For last year's BB&T Classic matchup, Mike Lonergan famously took his team from Foggy Bottom to Chinatown via the Metro - only to have VCU later ruin the ride by handing George Washington a 15-point loss.

For this year's matchup against Manhattan, the Colonials' coach is sticking with public transportation plan for the 15-block trip. However, he's hoping his new building blocks alter the game result.

"Hopefully, we'll play better this year," Lonergan said. The opportunity commences Sunday at 12:15 in the first game of the doubleheader, followed by Maryland versus George Mason.
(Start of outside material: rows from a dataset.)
Relaxed structures from a DFT study of ZnI2 adsorbed on Cu(111)

They can include metastable forms and reference structures, such as a clean host or a free molecule. Learned potentials proposed many of the starting structures, and made any amorphous part.

A slab (Cu64I2Zn), relaxed in rev-vdW-DF2 with the first 32 atoms held:
67
Lattice="10.2041 0 0 -5.102 8.837 0 0 0 22.5" pbc="T T F"
Cu 1.276 0.736 6
Cu 3.826 0.736 6
Cu 6.378 0.736 6
Cu 8.929 0.736 6
Cu 0 2.946 6
Cu 2.551 2.946 6
Cu 5.102 2.946 6
Cu 7.653 2.946 6
Cu -1.276 5.155 6
Cu 1.275 5.155 6
Cu 3.826 5.155 6
Cu 6.378 5.155 6
Cu -2.551 7.364 6
Cu 0 7.364 6
Cu 2.551 7.364 6
Cu 5.102 7.364 6
Cu 0 0 8.083
Cu 2.551 0 8.083
Cu 5.102 0 8.083
Cu 7.653 0 8.083
Cu -1.276 2.209 8.083
Cu 1.275 2.209 8.083
Cu 3.826 2.209 8.083
Cu 6.378 2.209 8.083
Cu -2.551 4.418 8.083
Cu 0 4.418 8.083
Cu 2.551 4.418 8.083
Cu 5.102 4.418 8.083
Cu -3.827 6.628 8.083
Cu -1.276 6.628 8.083
Cu 1.276 6.628 8.083
Cu 3.826 6.628 8.083
Cu -1.303 3.7 10.143
Cu -2.583 5.909 10.132
Cu -0.028 5.909 10.147
Cu -3.851 8.118 10.129
Cu -1.305 8.122 10.141
Cu 1.255 8.12 10.149
Cu -0.048 1.479 10.171
Cu 2.523 1.505 10.153
Cu 5.083 1.496 10.172
Cu 7.625 1.479 10.16
Cu 1.26 3.692 10.153
Cu 3.791 3.696 10.156
Cu 6.336 3.694 10.156
Cu 2.528 5.915 10.184
Cu 5.064 5.899 10.159
Cu 3.793 8.12 10.165
Cu 3.774 0.743 12.19
Cu 1.241 0.752 12.201
Cu 6.314 0.766 12.229
Cu 2.478 2.95 12.246
Cu -0.044 2.976 12.198
Cu 5.083 2.963 12.232
Cu 7.634 2.985 12.185
Cu -1.312 5.176 12.224
Cu 1.207 5.174 12.194
Cu 3.792 5.191 12.247
Cu 6.365 5.172 12.194
Cu -2.565 7.401 12.199
Cu -0.053 7.375 12.189
Cu 2.506 7.359 12.244
Cu 5.09 7.387 12.19
Cu 8.921 0.777 12.257
Zn -3.758 6.641 14.203
I 7.553 0.029 14.479
I 3.791 3.652 14.493

A slab (Cu64I2Zn), relaxed in rev-vdW-DF2 with the first 32 atoms held:
67
Lattice="10.2041 0 0 -5.102 8.837 0 0 0 22.5" pbc="T T F"
Cu 1.276 0.736 6
Cu 3.826 0.736 6
Cu 6.378 0.736 6
Cu 8.929 0.736 6
Cu 0 2.946 6
Cu 2.551 2.946 6
Cu 5.102 2.946 6
Cu 7.653 2.946 6
Cu -1.276 5.155 6
Cu 1.275 5.155 6
Cu 3.826 5.155 6
Cu 6.378 5.155 6
Cu -2.551 7.364 6
Cu 0 7.364 6
Cu 2.551 7.364 6
Cu 5.102 7.364 6
Cu 0 0 8.083
Cu 2.551 0 8.083
Cu 5.102 0 8.083
Cu 7.653 0 8.083
Cu -1.276 2.209 8.083
Cu 1.275 2.209 8.083
Cu 3.826 2.209 8.083
Cu 6.378 2.209 8.083
Cu -2.551 4.418 8.083
Cu 0 4.418 8.083
Cu 2.551 4.418 8.083
Cu 5.102 4.418 8.083
Cu -3.827 6.628 8.083
Cu -1.276 6.628 8.083
Cu 1.276 6.628 8.083
Cu 3.826 6.628 8.083
Cu 7.625 1.487 10.142
Cu 6.351 3.699 10.136
Cu 2.521 5.899 10.145
Cu 5.073 5.908 10.144
Cu 3.796 8.118 10.138
Cu -0.021 1.501 10.154
Cu 2.529 1.489 10.174
Cu 5.064 1.481 10.165
Cu -1.292 3.688 10.157
Cu 1.246 3.696 10.155
Cu 3.787 3.695 10.166
Cu -2.582 5.923 10.158
Cu -0.027 5.909 10.161
Cu -3.841 8.117 10.156
Cu -1.302 8.115 10.164
Cu 1.24 8.117 10.151
Cu 1.218 0.748 12.196
Cu 3.822 0.777 12.242
Cu 6.368 0.772 12.204
Cu 8.886 0.752 12.194
Cu -0.07 2.951 12.25
Cu 2.546 2.976 12.236
Cu 5.087 2.978 12.205
Cu 7.604 2.967 12.203
Cu -1.33 5.163 12.184
Cu 1.243 5.177 12.211
Cu 3.812 5.19 12.208
Cu 6.333 5.165 12.203
Cu -0.023 7.379 12.237
Cu 2.547 7.406 12.195
Cu 5.059 7.382 12.199
Cu -2.614 7.358 12.251
Zn 1.449 6.673 14.23
I 1.22 3.322 14.548
I -1.635 8.287 14.542

A slab (Cu64I2Zn), relaxed in rev-vdW-DF2 with the first 32 atoms held:
67
Lattice="10.2041 0 0 -5.102 8.837 0 0 0 22.5" pbc="T T F"
Cu 1.276 0.736 6
Cu 3.826 0.736 6
Cu 6.378 0.736 6
Cu 8.929 0.736 6
Cu 0 2.946 6
Cu 2.551 2.946 6
Cu 5.102 2.946 6
Cu 7.653 2.946 6
Cu -1.276 5.155 6
Cu 1.275 5.155 6
Cu 3.826 5.155 6
Cu 6.378 5.155 6
Cu -2.551 7.364 6
Cu 0 7.364 6
Cu 2.551 7.364 6
Cu 5.102 7.364 6
Cu 0 0 8.083
Cu 2.551 0 8.083
Cu 5.102 0 8.083
Cu 7.653 0 8.083
Cu -1.276 2.209 8.083
Cu 1.275 2.209 8.083
Cu 3.826 2.209 8.083
Cu 6.378 2.209 8.083
Cu -2.551 4.418 8.083
Cu 0 4.418 8.083
Cu 2.551 4.418 8.083
Cu 5.102 4.418 8.083
Cu -3.827 6.628 8.083
Cu -1.276 6.628 8.083
Cu 1.276 6.628 8.083
Cu 3.826 6.628 8.083
Cu -0.028 1.488 10.119
Cu 2.518 1.492 10.137
Cu -3.86 8.118 10.146
Cu 3.796 8.118 10.136
Cu 5.076 1.506 10.161
Cu 7.625 1.506 10.156
Cu -1.313 3.704 10.184
Cu 1.241 3.708 10.155
Cu 3.811 3.697 10.158
Cu 6.348 3.701 10.17
Cu -2.575 5.896 10.177
Cu -0.031 5.908 10.16
Cu 2.51 5.904 10.154
Cu 5.083 5.9 10.15
Cu -1.291 8.108 10.152
Cu 1.236 8.111 10.155
Cu 1.261 0.748 12.199
Cu 6.339 0.749 12.186
Cu 8.88 0.735 12.193
Cu 3.78 0.759 12.194
Cu -0.023 2.95 12.195
Cu 5.03 2.946 12.25
Cu 2.51 2.953 12.201
Cu -1.315 5.175 12.244
Cu 1.274 5.162 12.239
Cu 3.784 5.187 12.19
Cu 6.329 5.22 12.245
Cu -2.599 7.407 12.193
Cu -0.036 7.423 12.245
Cu 2.529 7.396 12.194
Cu 5.058 7.402 12.207
Cu 7.624 2.945 12.255
Zn -0.026 1.416 14.191
I 6.263 3.759 14.483
I 0.015 5.94 14.483

A slab (Cu64I2Zn), relaxed in rev-vdW-DF2 with the first 32 atoms held:
67
Lattice="10.2041 0 0 -5.102 8.837 0 0 0 22.5" pbc="T T F"
Cu 1.276 0.736 6
Cu 3.826 0.736 6
Cu 6.378 0.736 6
Cu 8.929 0.736 6
Cu 0 2.946 6
Cu 2.551 2.946 6
Cu 5.102 2.946 6
Cu 7.653 2.946 6
Cu -1.276 5.155 6
Cu 1.275 5.155 6
Cu 3.826 5.155 6
Cu 6.378 5.155 6
Cu -2.551 7.364 6
Cu 0 7.364 6
Cu 2.551 7.364 6
Cu 5.102 7.364 6
Cu 0 0 8.083
Cu 2.551 0 8.083
Cu 5.102 0 8.083
Cu 7.653 0 8.083
Cu -1.276 2.209 8.083
Cu 1.275 2.209 8.083
Cu 3.826 2.209 8.083
Cu 6.378 2.209 8.083
Cu -2.551 4.418 8.083
Cu 0 4.418 8.083
Cu 2.551 4.418 8.083
Cu 5.102 4.418 8.083
Cu -3.827 6.628 8.083
Cu -1.276 6.628 8.083
Cu 1.276 6.628 8.083
Cu 3.826 6.628 8.083
Cu -0.032 1.49 10.136
Cu 5.072 1.486 10.145
Cu 7.628 1.487 10.129
Cu 6.352 3.7 10.148
Cu 3.794 8.12 10.13
Cu 2.519 1.506 10.163
Cu -1.304 3.72 10.166
Cu 1.253 3.705 10.155
Cu 3.787 3.705 10.159
Cu -2.572 5.915 10.155
Cu -0.023 5.903 10.182
Cu 2.521 5.905 10.159
Cu 5.059 5.904 10.17
Cu -3.839 8.108 10.157
Cu -1.306 8.106 10.155
Cu 1.231 8.108 10.162
Cu 1.225 0.76 12.196
Cu 3.792 0.768 12.184
Cu 6.33 0.78 12.199
Cu 8.909 0.776 12.198
Cu -0.047 2.947 12.186
Cu 2.512 2.924 12.249
Cu 5.08 2.96 12.193
Cu 7.609 2.955 12.21
Cu -1.328 5.133 12.247
Cu 1.235 5.173 12.226
Cu 6.336 5.163 12.187
Cu -2.632 7.409 12.245
Cu 2.527 7.399 12.188
Cu 5.056 7.402 12.207
Cu 3.825 5.196 12.253
Cu -0.02 7.413 12.251
Zn 7.636 0.072 14.188
I 2.545 4.405 14.482
I -1.362 6.624 14.472

A slab (Cu64I2Zn), relaxed in rev-vdW-DF2 with the first 32 atoms held:
67
Lattice="10.2041 0 0 -5.102 8.837 0 0 0 22.5" pbc="T T F"
Cu 1.276 0.736 6
Cu 3.826 0.736 6
Cu 6.378 0.736 6
Cu 8.929 0.736 6
Cu 0 2.946 6
Cu 2.551 2.946 6
Cu 5.102 2.946 6
Cu 7.653 2.946 6
Cu -1.276 5.155 6
Cu 1.275 5.155 6
Cu 3.826 5.155 6
Cu 6.378 5.155 6
Cu -2.551 7.364 6
Cu 0 7.364 6
Cu 2.551 7.364 6
Cu 5.102 7.364 6
Cu 0 0 8.083
Cu 2.551 0 8.083
Cu 5.102 0 8.083
Cu 7.653 0 8.083
Cu -1.276 2.209 8.083
Cu 1.275 2.209 8.083
Cu 3.826 2.209 8.083
Cu 6.378 2.209 8.083
Cu -2.551 4.418 8.083
Cu 0 4.418 8.083
Cu 2.551 4.418 8.083
Cu 5.102 4.418 8.083
Cu -3.827 6.628 8.083
Cu -1.276 6.628 8.083
Cu 1.276 6.628 8.083
Cu 3.826 6.628 8.083
Cu -0.024 1.503 10.146
Cu 5.07 1.494 10.14
Cu 7.623 1.49 10.145
Cu 6.344 3.699 10.139
Cu -2.586 5.91 10.144
Cu -3.857 8.119 10.121
Cu -1.31 8.121 10.145
Cu 3.788 8.106 10.146
Cu 2.517 1.5 10.155
Cu -1.295 3.693 10.168
Cu 1.249 3.698 10.171
Cu 3.777 3.71 10.195
Cu -0.024 5.905 10.158
Cu 2.524 5.906 10.172
Cu 5.062 5.907 10.155
Cu 1.256 8.111 10.168
Cu 1.263 0.736 12.178
Cu 3.81 0.749 12.196
Cu 6.334 0.769 12.212
Cu 8.874 0.768 12.178
Cu 5.079 2.959 12.21
Cu 7.602 2.966 12.212
Cu -1.328 5.192 12.21
Cu 1.218 5.187 12.212
Cu 6.358 5.162 12.196
Cu -2.584 7.383 12.223
Cu -0.058 7.39 12.211
Cu 5.097 7.375 12.174
Cu -0.066 2.982 12.255
Cu 2.529 2.952 12.269
Cu 3.81 5.172 12.269
Cu 2.486 7.402 12.255
Zn -5.061 8.811 14.163
I 1.194 2.836 14.637
I 3.26 6.399 14.642

A slab (Cu64I2Zn), relaxed in rev-vdW-DF2 with the first 32 atoms held:
67
Lattice="10.2041 0 0 -5.102 8.837 0 0 0 22.5" pbc="T T F"
Cu 1.276 0.736 6
Cu 3.826 0.736 6
Cu 6.378 0.736 6
Cu 8.929 0.736 6
Cu 0 2.946 6
Cu 2.551 2.946 6
Cu 5.102 2.946 6
Cu 7.653 2.946 6
Cu -1.276 5.155 6
Cu 1.275 5.155 6
Cu 3.826 5.155 6
Cu 6.378 5.155 6
Cu -2.551 7.364 6
Cu 0 7.364 6
Cu 2.551 7.364 6
Cu 5.102 7.364 6
Cu 0 0 8.083
Cu 2.551 0 8.083
Cu 5.102 0 8.083
Cu 7.653 0 8.083
Cu -1.276 2.209 8.083
Cu 1.275 2.209 8.083
Cu 3.826 2.209 8.083
Cu 6.378 2.209 8.083
Cu -2.551 4.418 8.083
Cu 0 4.418 8.083
Cu 2.551 4.418 8.083
Cu 5.102 4.418 8.083
Cu -3.827 6.628 8.083
Cu -1.276 6.628 8.083
Cu 1.276 6.628 8.083
Cu 3.826 6.628 8.083
Cu -0.042 1.479 10.149
Cu -1.303 3.703 10.146
Cu 1.246 3.698 10.136
Cu -2.573 5.906 10.142
Cu -0.03 5.906 10.123
Cu 2.524 5.92 10.145
Cu 2.531 1.483 10.157
Cu 5.071 1.491 10.159
Cu 7.624 1.483 10.176
Cu 3.806 3.689 10.155
Cu 6.336 3.69 10.156
Cu 5.072 5.922 10.165
Cu -3.869 8.115 10.16
Cu -1.3 8.13 10.159
Cu 1.252 8.125 10.173
Cu 3.798 8.117 10.167
Cu 3.757 0.741 12.25
Cu 1.24 0.767 12.192
Cu 6.343 0.764 12.228
Cu 8.902 0.793 12.245
Cu -0.038 2.976 12.193
Cu 2.495 2.971 12.195
Cu 5.068 3.008 12.245
Cu 7.63 2.996 12.196
Cu 1.233 5.141 12.183
Cu -1.312 5.173 12.222
Cu 3.785 5.166 12.193
Cu 6.357 5.181 12.2
Cu -2.586 7.37 12.197
Cu -0.058 7.365 12.19
Cu 2.512 7.366 12.237
Cu 5.092 7.363 12.255
Zn 1.093 6.485 14.21
I 5.045 1.536 14.489
I 4.02 8.288 14.54

Relaxed structures: InP/AlAs on In0.96Ga0.04P(001)

Each layer is strained to the substrate's lattice, and an alloy is one quasirandom cell.

Bulk InP, strained in its (001) plane (InP), relaxed in r2SCAN+rVV10:
{"group": "I-4m2", "cell": {"a": 4.149, "c": 5.902}, "sites": [["In", "2a", 0, 0, 0], ["P", "2d", 0, 0.5, 0.75]]}

A superlattice of the two layers (6 Al, 6 As, 6 In and 6 P atoms), relaxed in r2SCAN:
24
Lattice="4.1486 0 0 0 4.1486 0 0 0 34.0929" pbc="T T T"
In 0 0 0.729
P 2.074 0 2.207
In 2.074 2.074 3.686
P 0 2.074 5.163
In 0 0 6.641
P 2.074 0 8.118
In 2.074 2.074 9.596
P 0 2.074 11.074
In 0 0 12.551
P 2.074 0 14.03
In 2.074 2.074 15.508
P 0 2.074 17.004
Al 0 0 18.246
As 2.074 0 19.606
Al 2.074 2.074 20.969
As 0 2.074 22.335
Al 0 0 23.7
As 2.074 0 25.064
Al 2.074 2.074 26.429
As 0 2.074 27.793
Al 0 0 29.157
As 2.074 0 30.521
Al 2.074 2.074 31.887
As 0 2.074 33.228
H 0.807 3.582 5.037
H 6.372 3.599 5.017
H 1.93 4.685 5.029
H 7.483 4.721 5.046
H 9.133 6.326 5.044
H 3.584 6.371 5
H 4.724 7.489 5.036
H 10.237 7.505 5.044
H 0.831 9.102 5.049
H 6.342 9.119 5.042
H 1.928 10.234 5.017
H 7.467 10.225 5.018
Ge 2.767 0 5.959
Ge 8.3 0 5.959
Si 0 2.767 5.959
Ge 5.533 2.767 5.959
Ge 2.767 5.533 5.959
Si 8.3 5.533 5.959
Si 0 8.3 5.959
Si 5.533 8.3 5.959
Si 1.383 1.383 7.343
Ge 6.917 1.383 7.343
Si 4.15 4.15 7.343
Ge 9.683 4.15 7.343
Si 1.383 6.917 7.343
Si 6.917 6.917 7.343
Ge 4.15 9.683 7.343
Ge 9.683 9.683 7.343
Si 2.711 2.827 8.671
Si 0.042 5.525 8.702
Ge 5.545 5.516 8.724
Ge 2.771 8.254 8.742
Si 8.241 8.325 8.684
Si 5.54 11.061 8.718
Ge 0.007 0.034 8.762
Ge 8.349 2.715 8.789
Ge 4.102 1.411 9.982
Ge 9.647 6.923 9.971
Si 1.422 9.689 10.044
Si 1.35 4.14 10.136
Si 6.963 4.147 10.057
Si 9.729 1.373 10.242
Ge 4.184 6.897 10.23
Ge 6.887 9.681 10.176
Ge 5.552 2.775 11.403
Si 8.289 5.549 11.354
Ge 11.065 8.329 11.377
Si 2.773 11.059 11.357
Si 0.038 2.76 11.576
Ge 2.73 5.482 11.621
Si 5.544 8.297 11.645
Ge 8.347 11.036 11.656
Si 1.48 1.325 12.837
Si 4.05 9.721 12.849
Ge 9.594 4.184 12.858
Si 7.028 6.874 12.864
Ge 6.975 1.504 13.029
Ge 4.069 3.978 13.039
Ge 1.415 7.072 12.969
Si 9.638 9.485 12.989
Si 6.193 4.827 13.64
Si 0.636 10.351 13.595
Si 4.848 0.685 13.652
Si 10.409 6.233 13.76
Ge 3.11 2.182 14.521
Ge 7.898 3.3 14.53
Ge 8.659 7.807 14.515
Ge 2.372 8.858 14.462
H 2.79 5.578 15.442
Cl 0.056 5.108 16.234
Si 2.011 5.663 16.689
H 1.949 7.002 17.289
Cl 2.737 4.339 18.049

Relaxed structures: monolayer PtS2 on Ti(0001)

The learned potential PET-MAD placed the sheet on the contact. DFT then relaxed the sheet and the contact's outer planes.

The sheet on a slab of the contact (Pt9S18Ti52), relaxed in r2SCAN+rVV10:
79
Lattice="10.5698 0 0 -5.2849 9.1538 0 0 0 25.9199" pbc="T T F"
Ti 4.472 0.235 7.047
Ti 7.318 0.939 7.047
Ti -0.406 1.643 7.047
Ti 2.439 2.347 7.047
Ti 5.285 3.051 7.047
Ti 8.131 3.755 7.047
Ti 0.407 4.46 7.047
Ti 3.252 5.164 7.047
Ti 6.098 5.868 7.047
Ti -1.626 6.572 7.047
Ti 1.22 7.276 7.047
Ti 4.065 7.98 7.047
Ti -3.659 8.684 7.047
Ti 0 0 9.198
Ti 2.846 0.704 9.198
Ti 5.691 1.408 9.198
Ti 8.537 2.112 9.198
Ti 0.813 2.817 9.198
Ti 3.659 3.521 9.198
Ti 6.505 4.225 9.198
Ti -1.22 4.929 9.198
Ti 1.626 5.633 9.198
Ti 4.472 6.337 9.198
Ti -3.252 7.041 9.198
Ti -0.407 7.745 9.198
Ti 2.439 8.45 9.198
Ti 4.472 0.235 11.598
Ti 7.318 0.939 11.598
Ti -0.406 1.643 11.598
Ti 2.439 2.347 11.598
Ti 5.285 3.051 11.598
Ti 8.131 3.755 11.598
Ti 0.407 4.46 11.598
Ti 3.252 5.164 11.598
Ti 6.098 5.868 11.598
Ti -1.626 6.572 11.598
Ti 1.22 7.276 11.598
Ti 4.065 7.98 11.598
Ti -3.659 8.684 11.598
Ti 0 0 13.829
Ti 2.762 0.931 13.813
Ti 5.664 1.459 13.796
Ti 8.383 1.926 13.812
Ti 3.718 3.519 13.795
Ti 6.474 4.174 13.796
Ti 4.71 6.296 13.812
Ti 0.563 2.807 13.873
Ti -3.135 7.263 13.874
Ti 2.573 8.237 13.871
Ti -1.348 4.954 13.958
Ti 1.668 5.509 13.958
Ti -0.32 7.843 13.958
S 6.55 0.108 15.509
S 5.285 3.051 15.52
S 2.105 3.426 15.508
S 7.202 5.617 15.51
S -1.274 3.007 15.645
S 0 6.102 15.558
S 3.317 6.545 15.644
S -2.041 8.754 15.646
S 5.285 9.151 16.222
Pt -1.685 4.963 17.084
Pt 1.829 5.21 17.084
Pt -0.141 8.131 17.084
Pt 0.093 2.028 17.354
Pt -3.572 8.055 17.352
Pt 3.482 8.216 17.357
S 0.14 4.144 18.339
S -1.762 6.958 18.339
S 1.625 7.199 18.34
S 8.706 1.032 18.64
S 1.828 1.095 18.639
Pt 6.728 2.131 18.56
Pt 3.768 2.259 18.559
Pt 5.359 4.757 18.557
S 5.322 7.02 18.638
S 5.167 0.536 18.853
S 7.522 4.204 18.852
S 3.167 4.408 18.851

The sheet on a slab of the contact (Pt9S18Ti65), relaxed in r2SCAN+rVV10:
92
Lattice="10.5698 0 0 -5.2849 9.1538 0 0 0 28.254" pbc="T T F"
Ti 0 0 7.066
Ti 2.846 0.704 7.066
Ti 5.691 1.408 7.066
Ti 8.537 2.112 7.066
Ti 0.813 2.817 7.066
Ti 3.659 3.521 7.066
Ti 6.505 4.225 7.066
Ti -1.22 4.929 7.066
Ti 1.626 5.633 7.066
Ti 4.472 6.337 7.066
Ti -3.252 7.041 7.066
Ti -0.407 7.745 7.066
Ti 2.439 8.45 7.066
Ti 4.472 0.235 9.217
Ti 7.318 0.939 9.217
Ti -0.406 1.643 9.217
Ti 2.439 2.347 9.217
Ti 5.285 3.051 9.217
Ti 8.131 3.755 9.217
Ti 0.407 4.46 9.217
Ti 3.252 5.164 9.217
Ti 6.098 5.868 9.217
Ti -1.626 6.572 9.217
Ti 1.22 7.276 9.217
Ti 4.065 7.98 9.217
Ti -3.659 8.684 9.217
Ti 0 0 11.599
Ti 2.846 0.704 11.599
Ti 5.691 1.408 11.599
Ti 8.537 2.112 11.599
Ti 0.813 2.817 11.599
Ti 3.659 3.521 11.599
Ti 6.505 4.225 11.599
Ti -1.22 4.929 11.599
Ti 1.626 5.633 11.599
Ti 4.472 6.337 11.599
Ti -3.252 7.041 11.599
Ti -0.407 7.745 11.599
Ti 2.439 8.45 11.599
Ti 4.472 0.235 13.897
Ti 7.318 0.939 13.897
Ti -0.406 1.643 13.897
Ti 2.439 2.347 13.897
Ti 5.285 3.051 13.897
Ti 8.131 3.755 13.897
Ti 0.407 4.46 13.897
Ti 3.252 5.164 13.897
Ti 6.098 5.868 13.897
Ti -1.626 6.572 13.897
Ti 1.22 7.276 13.897
Ti 4.065 7.98 13.897
Ti -3.659 8.684 13.897
Ti 5.656 1.463 16.107
Ti 3.725 3.523 16.106
Ti 6.475 4.166 16.107
Ti -0.001 -0.001 16.172
Ti 2.757 0.941 16.156
Ti 8.377 1.915 16.155
Ti 0.558 2.802 16.203
Ti 4.722 6.296 16.155
Ti -3.136 7.269 16.205
Ti 2.578 8.235 16.201
Ti -1.35 4.948 16.285
Ti 1.674 5.509 16.285
Ti -0.324 7.848 16.286
S 6.545 0.113 17.82
S 5.285 3.05 17.835
S 2.113 3.428 17.82
S 7.2 5.608 17.822
S 0.001 6.101 17.875
S -1.269 3.005 17.973
S 3.315 6.549 17.971
S -2.044 8.75 17.974
S 5.286 9.15 18.561
Pt -1.687 4.962 19.406
Pt 1.831 5.207 19.405
Pt -0.139 8.133 19.407
Pt 0.091 2.028 19.687
Pt -3.569 8.056 19.685
Pt 3.483 8.211 19.691
S 0.142 4.147 20.661
S -1.758 6.955 20.661
S 1.621 7.197 20.662
Pt 6.727 2.128 20.89
Pt 3.769 2.261 20.887
Pt 5.363 4.754 20.886
S 8.703 1.027 20.973
S 1.828 1.099 20.97
S 5.328 7.016 20.97
S 5.165 0.534 21.18
S 7.525 4.2 21.178
S 3.169 4.41 21.177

Through six games, the Colonials (3-3) have been better in spots, especially regarding offensive efficiency and defense. However, scoring and overall inconsistency remain. That's hardly a stunner considering George Washington sports four new starters, including three freshmen.

That stands in contrast to a Manhattan (2-3) squad that returns five starters from a 21-win team, though the Jaspers have already suffered road losses at Louisville, Harvard and Dayton.

On Monday, George Washington couldn't take advantage of its home court advantage against Mount St. Mary's, falling 65-56. Two days later in Harrisonburg, Va., the Colonial kids led the way to a 55-54 triumph at James Madison. Guard Joe McDonald and center Kevin Larsen each scored 12 points while fellow freshman Patricio Garino drained a 3-pointer in the closing minutes during the decisive 7-2 run.

"The Mount game was definitely a heartbreaker, bad loss for us at home," Lonergan said. "That made the James Madison game that much more important. I thought we played pretty well...Our freshman made a lot of good plays late in the game. They've been inconsistent, which I thought they'd be, but they've played well."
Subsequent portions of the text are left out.